BITS & PIECES OF A MISPLACED LIFE:FILM #15

FILM AS A RELIGION

“A Roman Catholic kid of my acquaintance, on his 
first trip to the cinema, paused to genuflect in
 the aisle before taking his seat. A perfectly 
understandable mistake.”

Anthony Lane. “The Coming Passions” in The New Yorker 
(November 21, 2022)

**
OF MOVIES & EROS

“when I was fifteen, I remember watching Carnal 
Knowledge at the Grand movie theater in Northfield, 
Minnesota, my hometown. Jack Nicholson and Ann-Margret 
were locked in a mystifying upright embrace and were 
crashing around the room with their clothes on, or 
most of them on, banging into walls and making a 
lot of noise, and I had no idea what they were doing. 
It had never occurred to me in my virginal state that 
people made love like that. A friend had to tell me 
what I was seeing. Most teenagers today are more 
sophisticated but only because they’ve had more 
exposure. I was thirteen before I  stumbled over 
the word rape –in Gone with the Wind. I walked 
downstairs and asked my mother what it meant.”

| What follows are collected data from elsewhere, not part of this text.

Simulation summary

compound; space group; case; observed; theory; remark; mean atomic volume [Å3/atom]
HfZrN2; #187; started as P-6m2; -; DFT-PBEsol; -; 11.6
NaZnAsO4; #82; -; -; SevenNet-0 (machine-learned potential); -; 15.2
Mg4SiGe3P2As6; #1; +1.5% uniaxial strain along [001]; -; PET-OMat-S (machine-learned potential); -; 24.5
C13H10N4S5; #5; at 2 GPa; -; r²SCAN+D3(BJ); -; 10.9
δ-NbN; -; -; volume 10.52 Å³/atom (diffraction); DFT-PBEsol; -; 10.5
ReW2S6; #8; -; -; rev-vdW-DF2; -; 17.7
RbMgAs; P4/nmm; -; -; DFT (LDA); -; 26.8
MnPt; #38; -; MnPt (P4/mmm): volume 14.66 Å³/atom (diffraction); DFT-PBEsol; not the ground state; 14.4
HfRu2Cu; #123; -; -; DFT-PBEsol; -; 14.3
Ge4SeTe3; #8; -; -; PET-OMAD-S (machine-learned potential); -; 25.1
L10 NiFe; -; -; volume 11.49 Å³/atom (diffraction); EAM (force field); -; 11.3
BaLaAgSe3; #11; -; -; DFT (r2SCAN); -; 30.5
Hg2Be3Se3Te2; Cm; -2% uniaxial strain along [010]; -; DFT (r2SCAN); -; 23.5
Nb8Re; I4/mmm; -; -; HSE12s; -; 17.4
MnPd8; I4/mmm; spins alternating (001) planes; -; DFT (r2SCAN); -; 14.9
Ni11SbAs2; #38; -; -; DFT-PBE; -; 11.8
VCrAs2; #26; -; -; MACE-MPA-0 (machine-learned potential); -; 15.1
Cu4Cd2SnSiS2Se6; Cm; -; -; hybrid DFT (HSE06); -; 22.9
Ruddlesden-Popper Sr2SnO4; #139; at 1.5 GPa; -; DFT (r2SCAN); -; 14.8
Ga2TeS; P-3m1; -1.6% uniaxial strain along [1-100]; -; BEEF-vdW; -; 28.4
MgZnO2; #166; -; -; DFT (r2SCAN); -; 9.5
Sr2Cr3O5; #65; -; -; DFT-PBEsol; -; 13.5
Ca3Zn; #63; -; -; DFT-PBEsol; -; 32.7
PdAl2; #225; -1.5% biaxial strain in the (110) plane; -; r²SCAN-L; -; 17.0
Mg2SiGe2; #160; -; -; DFT (r2SCAN); -; 24.8
PuRu; Pm-3m; -; volume 19.03 Å³/atom (diffraction); DFT-PBEsol; doubtful; 18.3
ScAs; #194; -; ScAs (Fm-3m): volume 20.39 Å³/atom (diffraction); revTPSS; -; 20.9
LaPd2Ga; #194; -; -; BEEF-vdW; -; 21.3
Y5Ge2O12; #12; -; -; DFT (r2SCAN); -; 12.7
Sc5GaP6; #123; -; -; PET-OMAD-S (machine-learned potential); -; 18.0
GeSi13; Cm; at 1.5 GPa; -; DFT-PBEsol; -; 19.9
Pb3P2Se6; #147; +1% uniaxial strain along [1-100]; -; SevenNet-l3i5 (machine-learned potential); -; 29.7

bare (110)-oriented molybdenum surface, Si atom (bonded to N and 3 C) of intact adsorbed SiMe3(NMe2), 0.89 nm⁻² coverage by PBEsol ΔSCF on r2SCAN+rVV10 geometries (remark: not checked against measurements; at best metastable, as a reacted form is lower; the hole is probably overscreened in this small cell) -> core-level Si 2p3/2 binding-energy shift (relative to Si bonded to N and 3 C in gaseous SiMe3(NMe2), after adding the adsorbate-free surface's work function) 0.19 eV
gas-phase reaction TiCp(OMe)3 → Ti(OMe)3 + Cp by a collision-limit estimate on ωB97M-V//PBE0-D3(BJ) (remark: not checked against measurements; unsure, as CCSD(T) disagrees) -> log10 of the upper limit to the high-pressure-limit rate constant (s⁻¹) at 200 °C -8.6, log10 of the upper limit to the high-pressure-limit rate constant (s⁻¹) at 300 °C -3.2, log10 of the upper limit to the high-pressure-limit rate constant (s⁻¹) at 400 °C 0.5
monoclinic HfO2 (P21/c), C on O's site next to interstitial H, charge +1, at a 3-fold site of O, C1 symmetry, local vibrational mode: the highest of 3, mainly a stretch of C-H by r²SCAN -> change in harmonic wavenumber upon deuteration at the defect's H site -841.5 cm⁻¹, ν(H)/ν(D) (harmonic, H → D at the defect) 1.366, harmonic isotope shift ν(¹³C) − ν(¹²C) for substitution of the defect C atom -8.4 cm⁻¹
GaN(0001) surface with hydrogen adatoms, reaction Al(CH3)3(g) + H* → Al(CH3)2* + CH4(g) (exchange with a surface group; the molecule's C atom bonds to the surface group's H atom, and the rest of the molecule stays on the surface) at a surface Ga atom, three out of four top-layer atoms carry H, 1.05 nm² simulation cell by RPBE//r2SCAN+rVV10 (remark: not checked against measurements; other bonds change too) -> E(separated products) − E(separated reactants) -0.92 eV, pre-desorption reaction energy, from separated reactants to adsorbed products -0.85 eV, energy of desorption of the gaseous product -0.08 eV
BuOH adsorbed on bare monoclinic WO3(001), non-dissociative adsorption, θ = 0.92 nm⁻² by HSE06-D3//r2SCAN+rVV10 -> energy of adsorption, negative when adsorption is favorable -1.34 eV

Siri Hustvedt. Yonder (New York: Henry Holt and
Company, 1998)

**


MOVIES THAT MAKE A DIFFERENCE IN OUR LIVES

“Well, does any movie make a difference? Yes, 
and I would be willing to say that a great movie 
comedy makes the greatest difference, after which 
would come a great poetic movie. Modern Times, 
for instance, and All Quiet on the Western Front.”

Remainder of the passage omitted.